B. Mr. White's Right to Bring This Claim on Collateral Attack
Even if Petitioner's substantive rights under the Act had been violated, Mr. White still would not prevail because he waived his right to pursue this claim on collateral attack. Mr. White's plea agreement said, in relevant part:
Defendant acknowledges having been advised by counsel of Defendant's rights . . . to appeal the conviction or sentence . . . and to challenge the conviction or sentence collaterally. . . . Defendant expressly waives those rights except as reserved below. Defendant reserves the right to appeal . . . the denial of his motion to suppress and motion to dismiss. Nothing in this paragraph shall act as a bar to the defendant perfecting any legal remedies he may otherwise have on appeal or collateral attack respecting claims of ineffective assistance of counsel or prosecutorial misconduct.
(No. 1:02CR382 Doc. 99) (emphasis added). Mr. White does not contest the validity of the waiver, rather, he contests its scope. (Doc 14 at 9-10.) In particular, Petitioner argues that when he stated that he "reserves the right to appeal . . . the denial of his motion," he reserved both his rights of direct appeal and collateral attack. ( Id. at 6.)
A plain reading of this plea agreement compels the opposite conclusion.
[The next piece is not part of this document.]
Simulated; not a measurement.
{"film": "amorphous In–Ga–Zn oxide (In:Ga:Zn = 2:1:1)", "defect": "one added H", "series": "Added H atoms in amorphous In–Ga–Zn oxide (In:Ga:Zn = 2:1:1), from site to site", "method": "Plane-wave PAW DFT in our DFT code, at the one k-point (¼, ¼, ¼) and at the film's own fixed lattice. r²SCAN found the structures, with the middle of a smooth cutoff at 330 eV in the searches and then at 540 eV. HSE06, DD-PBE0 and HISS are single points at those structures, at 510 eV. DD-PBE0 has 1/ε∞ = 0.267 of exact exchange, by the film's calculated ε∞, and HISS is a double range-separated hybrid. An even number of electrons was relaxed without spin, and then tested for a lower magnetic state in r²SCAN, but in the hybrids only at saddles with a narrow gap. \"HSE06, relaxed\" is no single point, but has each structure converged again in HSE06. At each charge DFT relaxed starting structures about the site, and for a full shell that stayed there a learned potential proposed more. The lowest form at the site was taken, which needn't be the lowest in the cell. Where hops were searched, it then settled, step by step, into any lower minimum that it reaches, with its electrons kept, over less than 0.2 eV or before any hop, and values are for the settled form unless they say otherwise. H was searched throughout one sphere, of radius 3.5 Å about an O, so its forms lie at different places. At +1 it's a hydroxyl. At −1 it was searched as H⁻ on metal, and separately as a hydroxyl beside two electrons that metals trap, and a level takes the lower of those in each method unless it says otherwise.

While the defendant preserved his right to the direct appeal of the motion to dismiss, he did not preserve his right to collateral attack. The plea agreement specifically acknowledges that the Defendant was advised of both his right to appeal and his right to challenge his conviction collaterally. He expressly waived all rights except his right to "appeal" certain aspects of his sentence. Petitioner's observation that ambiguities are construed against the Government is of no moment, because this agreement is not ambiguous.
Petitioner also argues that there is one instance when the Government spoke of direct appeal and collateral attack as one right. (Doc 14 at 8-9.) During Defendant's plea colloquy, the Government stated that "the agreement also sets forth waiver of appeal and collateral attack rights except for those mentioned by the Court, that is, the denial of the motion to suppress and the motion to dismiss." ( Id.) Standing only with petitioner's affidavit (discussed below), however, this one spoken sentence does not modify an unambiguous written agreement.
Petitioner's self-serving affidavit that he thought he was preserving his right to collateral attack is equally unconvincing. Even if this affidavit is to be taken at face value, Petitioner himself notes that it is his reasonable beliefs that control. (Doc. 7 at 4.) It would not have been reasonable to read an agreement that expressly separates "appeal" from "collateral attack" and believe that one was reserving the right to the later by referring only to the former.
IV. CONCLUSION
To bring a successful habeas petition before this Court, Mr. White was in the difficult position of having to prove both that his substantive rights were violated and that he was procedurally entitled to bring this claim. For the aforementioned reasons, the Petitioner was unable to successfully assert either. Accordingly, his motion for a writ of habeas corpus is DENIED and this action is DISMISSED . The Court certifies pursuant to 28 U.S.C. § 1915(a)(3) that an appeal from this decision could not be taken in good faith. Further, the Court will not issue a certificate of appealability in this case because Mr. White has not "made a substantial showing of the denial of a constitutional right." 28 U.S.C. § 2253(c)(2).